4. Moving Charges and Magnetism

Magnetic Field

Region around a current carrying conductor in which electro-magnetism effect is produced, is said to be Magnetic Field.

It is generally denoted by B. Magnetic field is a vector quantity. The dimension of magnetic field is [MA⁻¹T⁻²]. The SI unit of magnetic field is NA⁻¹m⁻¹ or Tesla.

B = F_m/qvsinθ

Here,
Fm = Magnetic Force
q = Magnitude of the charge
v = Velocity of the charge
θ = Angle between velocity and magnetic force.

Magnetic field vertically upward and downward in a plane are generally denoted by conventional sign (.) and (x) respectively. 

Total Magnetic field from different sources is the vector sum of the different magnetic field.
Therefore,

B = B1 + B2 + B3 + ...................... 
Super position principle is used during the sum of magnetic field.

Lorentz Force

The field in which both electric and magnetic field are in existence, the total force experienced by charge q due to motion is said to be Lorentz Force.

Lorentz Force = Force on charge due to electric field + Force on charge due to Magnetic field
F = Fe + Fm
Here,
F = Lorentz Force
Fe = Electric Force
Fm = Magnetic Force

Therefore,
Lorentz Force = F = qE + qvBsinθ

Special Cases of Magnetic Force

Magnetic Force = Fm = qvBsinθ
Case I
When θ = 0⁰ or 180⁰
Fm = 0
Charge will be moved either parallel or antiparallel of magnetic field.

● ● ● ●

_TASK ITEM_. According to the passage on moving charges and magnetism, which principle is used during the sum of magnetic field?

● ● ● ●

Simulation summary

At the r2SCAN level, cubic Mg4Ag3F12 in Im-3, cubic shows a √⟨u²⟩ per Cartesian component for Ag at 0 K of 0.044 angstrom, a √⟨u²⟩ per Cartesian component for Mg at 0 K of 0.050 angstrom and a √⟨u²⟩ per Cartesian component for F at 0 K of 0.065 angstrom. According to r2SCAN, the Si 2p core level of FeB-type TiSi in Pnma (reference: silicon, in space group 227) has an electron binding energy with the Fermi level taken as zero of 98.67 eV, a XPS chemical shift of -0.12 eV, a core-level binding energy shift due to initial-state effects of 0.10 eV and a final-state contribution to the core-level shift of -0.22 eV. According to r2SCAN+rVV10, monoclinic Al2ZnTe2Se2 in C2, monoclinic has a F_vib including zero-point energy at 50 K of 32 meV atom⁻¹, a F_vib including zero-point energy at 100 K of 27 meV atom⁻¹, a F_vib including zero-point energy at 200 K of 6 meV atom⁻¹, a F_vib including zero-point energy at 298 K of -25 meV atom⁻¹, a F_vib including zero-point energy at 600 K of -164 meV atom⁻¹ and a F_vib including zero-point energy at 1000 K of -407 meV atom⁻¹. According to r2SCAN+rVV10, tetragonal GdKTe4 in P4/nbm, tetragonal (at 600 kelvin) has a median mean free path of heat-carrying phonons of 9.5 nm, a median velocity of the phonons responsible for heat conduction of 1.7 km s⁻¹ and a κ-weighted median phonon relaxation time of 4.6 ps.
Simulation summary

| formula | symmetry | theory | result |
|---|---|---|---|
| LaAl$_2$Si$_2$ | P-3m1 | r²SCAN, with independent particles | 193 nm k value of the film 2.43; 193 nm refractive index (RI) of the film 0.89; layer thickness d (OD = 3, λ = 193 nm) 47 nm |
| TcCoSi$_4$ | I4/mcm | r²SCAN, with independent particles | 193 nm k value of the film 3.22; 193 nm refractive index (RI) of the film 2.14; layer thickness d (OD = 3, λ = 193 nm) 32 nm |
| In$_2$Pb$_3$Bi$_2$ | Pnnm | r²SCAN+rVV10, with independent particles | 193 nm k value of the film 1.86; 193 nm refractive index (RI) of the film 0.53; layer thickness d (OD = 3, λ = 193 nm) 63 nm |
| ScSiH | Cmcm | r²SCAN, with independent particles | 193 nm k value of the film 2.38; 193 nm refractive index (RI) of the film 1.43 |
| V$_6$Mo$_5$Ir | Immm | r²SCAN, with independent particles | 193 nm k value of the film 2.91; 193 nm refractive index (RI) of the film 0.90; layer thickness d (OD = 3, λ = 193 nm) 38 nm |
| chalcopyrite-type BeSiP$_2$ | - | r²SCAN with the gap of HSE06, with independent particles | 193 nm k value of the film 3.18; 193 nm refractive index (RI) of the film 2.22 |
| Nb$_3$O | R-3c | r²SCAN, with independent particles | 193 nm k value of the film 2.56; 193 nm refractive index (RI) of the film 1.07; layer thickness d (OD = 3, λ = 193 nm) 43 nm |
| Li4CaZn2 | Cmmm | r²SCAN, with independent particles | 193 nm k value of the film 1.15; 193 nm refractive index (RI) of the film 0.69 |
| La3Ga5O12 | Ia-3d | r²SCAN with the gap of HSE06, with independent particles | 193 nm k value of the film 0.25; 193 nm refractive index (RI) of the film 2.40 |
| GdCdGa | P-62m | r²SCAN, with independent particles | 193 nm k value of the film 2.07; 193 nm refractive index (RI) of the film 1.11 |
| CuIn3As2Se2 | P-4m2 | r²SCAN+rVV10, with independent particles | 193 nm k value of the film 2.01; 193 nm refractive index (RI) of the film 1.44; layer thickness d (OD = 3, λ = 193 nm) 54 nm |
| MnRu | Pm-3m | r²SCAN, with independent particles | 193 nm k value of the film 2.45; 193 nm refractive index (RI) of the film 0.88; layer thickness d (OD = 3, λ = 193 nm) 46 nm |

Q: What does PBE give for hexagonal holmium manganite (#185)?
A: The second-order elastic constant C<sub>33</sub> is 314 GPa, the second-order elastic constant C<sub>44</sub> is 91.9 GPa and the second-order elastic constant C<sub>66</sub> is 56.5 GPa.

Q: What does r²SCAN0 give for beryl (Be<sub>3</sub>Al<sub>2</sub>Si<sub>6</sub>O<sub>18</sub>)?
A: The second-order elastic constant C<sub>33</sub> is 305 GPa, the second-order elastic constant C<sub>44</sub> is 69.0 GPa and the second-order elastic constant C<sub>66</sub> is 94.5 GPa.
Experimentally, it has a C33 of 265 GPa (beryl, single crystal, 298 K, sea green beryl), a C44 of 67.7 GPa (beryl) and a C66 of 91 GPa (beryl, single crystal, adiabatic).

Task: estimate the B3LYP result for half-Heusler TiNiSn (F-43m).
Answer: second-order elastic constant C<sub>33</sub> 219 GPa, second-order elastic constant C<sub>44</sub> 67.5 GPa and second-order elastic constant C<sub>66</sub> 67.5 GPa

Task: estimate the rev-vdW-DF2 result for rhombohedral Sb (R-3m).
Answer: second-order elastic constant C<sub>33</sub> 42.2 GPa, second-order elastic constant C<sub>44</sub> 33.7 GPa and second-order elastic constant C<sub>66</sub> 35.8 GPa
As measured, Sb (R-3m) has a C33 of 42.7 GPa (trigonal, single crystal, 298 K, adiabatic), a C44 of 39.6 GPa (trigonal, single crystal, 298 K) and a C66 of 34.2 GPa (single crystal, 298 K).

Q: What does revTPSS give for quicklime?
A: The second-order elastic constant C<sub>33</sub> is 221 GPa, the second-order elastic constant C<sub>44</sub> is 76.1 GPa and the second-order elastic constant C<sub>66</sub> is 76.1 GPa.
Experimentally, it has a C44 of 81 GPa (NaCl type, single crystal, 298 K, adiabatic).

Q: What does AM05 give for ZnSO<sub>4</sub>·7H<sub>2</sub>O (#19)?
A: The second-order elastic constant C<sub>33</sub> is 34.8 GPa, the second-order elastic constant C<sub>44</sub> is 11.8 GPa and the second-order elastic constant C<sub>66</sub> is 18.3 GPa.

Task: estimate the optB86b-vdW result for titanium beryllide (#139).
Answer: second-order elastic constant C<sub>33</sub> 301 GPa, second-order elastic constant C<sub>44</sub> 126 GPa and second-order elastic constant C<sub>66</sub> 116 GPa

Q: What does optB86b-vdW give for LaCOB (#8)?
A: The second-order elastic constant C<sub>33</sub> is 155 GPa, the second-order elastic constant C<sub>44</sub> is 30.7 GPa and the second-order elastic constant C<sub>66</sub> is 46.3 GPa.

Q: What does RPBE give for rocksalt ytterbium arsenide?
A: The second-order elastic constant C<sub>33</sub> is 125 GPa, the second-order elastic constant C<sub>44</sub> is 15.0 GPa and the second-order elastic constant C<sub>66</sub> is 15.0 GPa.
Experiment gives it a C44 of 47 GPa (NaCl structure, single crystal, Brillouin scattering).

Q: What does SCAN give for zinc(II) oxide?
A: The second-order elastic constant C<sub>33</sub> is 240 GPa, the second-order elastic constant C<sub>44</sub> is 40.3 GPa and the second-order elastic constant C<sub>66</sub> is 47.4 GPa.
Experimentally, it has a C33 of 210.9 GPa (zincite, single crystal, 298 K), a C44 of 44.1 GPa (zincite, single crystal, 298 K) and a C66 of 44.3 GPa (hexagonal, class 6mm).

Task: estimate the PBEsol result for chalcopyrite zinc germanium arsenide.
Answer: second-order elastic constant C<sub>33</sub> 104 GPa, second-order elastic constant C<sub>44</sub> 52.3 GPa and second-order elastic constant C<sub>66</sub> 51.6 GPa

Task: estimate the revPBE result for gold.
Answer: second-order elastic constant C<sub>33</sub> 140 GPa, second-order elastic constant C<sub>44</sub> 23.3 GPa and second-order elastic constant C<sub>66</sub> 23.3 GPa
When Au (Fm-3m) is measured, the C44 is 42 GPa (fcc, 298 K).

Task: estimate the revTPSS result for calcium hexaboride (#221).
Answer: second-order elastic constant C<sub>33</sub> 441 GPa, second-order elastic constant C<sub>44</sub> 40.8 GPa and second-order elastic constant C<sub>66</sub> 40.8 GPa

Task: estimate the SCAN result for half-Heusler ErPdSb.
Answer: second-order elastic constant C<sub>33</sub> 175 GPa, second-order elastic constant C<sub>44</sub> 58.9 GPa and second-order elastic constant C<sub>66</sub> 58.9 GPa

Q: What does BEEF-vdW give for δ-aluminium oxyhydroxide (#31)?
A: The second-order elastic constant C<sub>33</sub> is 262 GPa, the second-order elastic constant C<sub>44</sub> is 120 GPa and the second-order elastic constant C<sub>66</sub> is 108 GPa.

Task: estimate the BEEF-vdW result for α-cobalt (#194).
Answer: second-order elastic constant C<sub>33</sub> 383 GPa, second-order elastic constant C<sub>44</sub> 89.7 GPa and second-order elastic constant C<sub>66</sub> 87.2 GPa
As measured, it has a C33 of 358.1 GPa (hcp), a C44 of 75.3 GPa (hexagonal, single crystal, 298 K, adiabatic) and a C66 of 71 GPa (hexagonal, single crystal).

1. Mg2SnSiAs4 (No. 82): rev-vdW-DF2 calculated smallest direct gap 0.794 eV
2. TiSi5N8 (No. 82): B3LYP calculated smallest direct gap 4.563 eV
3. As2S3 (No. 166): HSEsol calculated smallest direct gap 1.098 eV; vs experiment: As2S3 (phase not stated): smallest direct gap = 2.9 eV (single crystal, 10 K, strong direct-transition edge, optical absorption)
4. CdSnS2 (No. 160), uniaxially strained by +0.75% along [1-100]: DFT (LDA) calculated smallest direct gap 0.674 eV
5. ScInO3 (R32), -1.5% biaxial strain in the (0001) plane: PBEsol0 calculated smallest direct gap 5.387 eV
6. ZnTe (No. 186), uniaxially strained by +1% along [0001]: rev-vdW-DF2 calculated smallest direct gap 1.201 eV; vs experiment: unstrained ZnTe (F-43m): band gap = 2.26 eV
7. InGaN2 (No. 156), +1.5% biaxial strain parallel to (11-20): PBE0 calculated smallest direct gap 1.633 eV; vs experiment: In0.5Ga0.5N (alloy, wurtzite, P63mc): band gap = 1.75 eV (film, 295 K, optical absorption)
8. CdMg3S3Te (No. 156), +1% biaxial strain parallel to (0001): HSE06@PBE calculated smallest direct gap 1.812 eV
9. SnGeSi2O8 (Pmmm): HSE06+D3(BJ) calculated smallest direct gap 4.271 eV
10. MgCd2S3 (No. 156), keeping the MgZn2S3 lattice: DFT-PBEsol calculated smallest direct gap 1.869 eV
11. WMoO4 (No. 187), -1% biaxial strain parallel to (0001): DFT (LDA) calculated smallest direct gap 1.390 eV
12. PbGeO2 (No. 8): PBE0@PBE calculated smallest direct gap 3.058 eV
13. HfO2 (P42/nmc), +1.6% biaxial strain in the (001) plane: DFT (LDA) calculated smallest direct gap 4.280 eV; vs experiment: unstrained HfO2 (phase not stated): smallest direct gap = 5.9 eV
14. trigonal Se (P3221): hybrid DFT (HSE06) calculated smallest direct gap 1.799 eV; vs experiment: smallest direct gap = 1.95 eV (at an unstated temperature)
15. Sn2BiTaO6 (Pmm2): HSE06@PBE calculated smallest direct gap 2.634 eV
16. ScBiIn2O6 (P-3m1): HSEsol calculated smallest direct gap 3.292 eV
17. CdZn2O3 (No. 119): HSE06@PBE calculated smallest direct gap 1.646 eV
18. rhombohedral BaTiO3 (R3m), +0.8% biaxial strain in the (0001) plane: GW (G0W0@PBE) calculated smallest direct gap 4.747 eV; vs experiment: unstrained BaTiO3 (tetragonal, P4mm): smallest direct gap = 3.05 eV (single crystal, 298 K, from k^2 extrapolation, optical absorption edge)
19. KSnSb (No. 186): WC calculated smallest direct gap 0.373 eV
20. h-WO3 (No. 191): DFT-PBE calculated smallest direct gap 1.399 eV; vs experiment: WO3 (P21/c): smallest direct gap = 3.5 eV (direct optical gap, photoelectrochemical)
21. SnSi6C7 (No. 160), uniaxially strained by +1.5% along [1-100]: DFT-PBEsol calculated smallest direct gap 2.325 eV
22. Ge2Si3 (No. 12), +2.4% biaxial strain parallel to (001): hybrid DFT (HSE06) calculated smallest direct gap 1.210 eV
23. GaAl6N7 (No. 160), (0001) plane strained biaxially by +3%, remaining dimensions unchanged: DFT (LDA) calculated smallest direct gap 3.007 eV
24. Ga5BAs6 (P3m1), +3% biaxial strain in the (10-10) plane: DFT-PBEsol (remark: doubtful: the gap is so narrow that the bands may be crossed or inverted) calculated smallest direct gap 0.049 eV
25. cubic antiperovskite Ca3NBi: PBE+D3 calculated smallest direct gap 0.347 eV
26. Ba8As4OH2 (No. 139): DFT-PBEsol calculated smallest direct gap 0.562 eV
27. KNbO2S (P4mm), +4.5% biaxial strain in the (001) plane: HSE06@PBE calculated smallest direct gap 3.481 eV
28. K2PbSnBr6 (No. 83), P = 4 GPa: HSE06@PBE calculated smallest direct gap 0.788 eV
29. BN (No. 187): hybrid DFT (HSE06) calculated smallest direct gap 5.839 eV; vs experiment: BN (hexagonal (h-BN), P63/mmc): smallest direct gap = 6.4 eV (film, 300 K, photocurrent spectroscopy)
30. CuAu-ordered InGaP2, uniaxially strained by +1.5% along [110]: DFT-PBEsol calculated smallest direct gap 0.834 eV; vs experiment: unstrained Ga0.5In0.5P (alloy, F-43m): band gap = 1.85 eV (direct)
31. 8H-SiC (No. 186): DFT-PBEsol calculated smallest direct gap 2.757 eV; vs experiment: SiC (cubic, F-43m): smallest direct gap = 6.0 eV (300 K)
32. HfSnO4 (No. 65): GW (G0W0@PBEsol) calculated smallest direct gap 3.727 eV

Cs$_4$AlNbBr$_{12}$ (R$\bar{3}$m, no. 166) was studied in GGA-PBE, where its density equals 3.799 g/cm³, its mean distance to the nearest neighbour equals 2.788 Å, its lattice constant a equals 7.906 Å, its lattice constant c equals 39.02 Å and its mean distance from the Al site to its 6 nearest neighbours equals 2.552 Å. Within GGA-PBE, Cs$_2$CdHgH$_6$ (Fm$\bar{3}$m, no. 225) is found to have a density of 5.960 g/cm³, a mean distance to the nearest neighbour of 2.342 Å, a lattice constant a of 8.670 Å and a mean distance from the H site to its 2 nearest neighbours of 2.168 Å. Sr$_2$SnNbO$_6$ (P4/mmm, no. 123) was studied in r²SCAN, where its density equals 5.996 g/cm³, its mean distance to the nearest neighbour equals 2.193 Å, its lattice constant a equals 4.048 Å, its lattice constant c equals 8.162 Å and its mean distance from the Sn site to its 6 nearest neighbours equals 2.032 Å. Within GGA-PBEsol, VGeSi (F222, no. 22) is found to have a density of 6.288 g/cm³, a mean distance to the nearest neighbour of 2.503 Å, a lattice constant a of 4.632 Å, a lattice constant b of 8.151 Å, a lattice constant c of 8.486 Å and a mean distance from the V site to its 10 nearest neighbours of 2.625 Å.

● ● ● ●

_RESULT OF THE TASK_. The super position principle.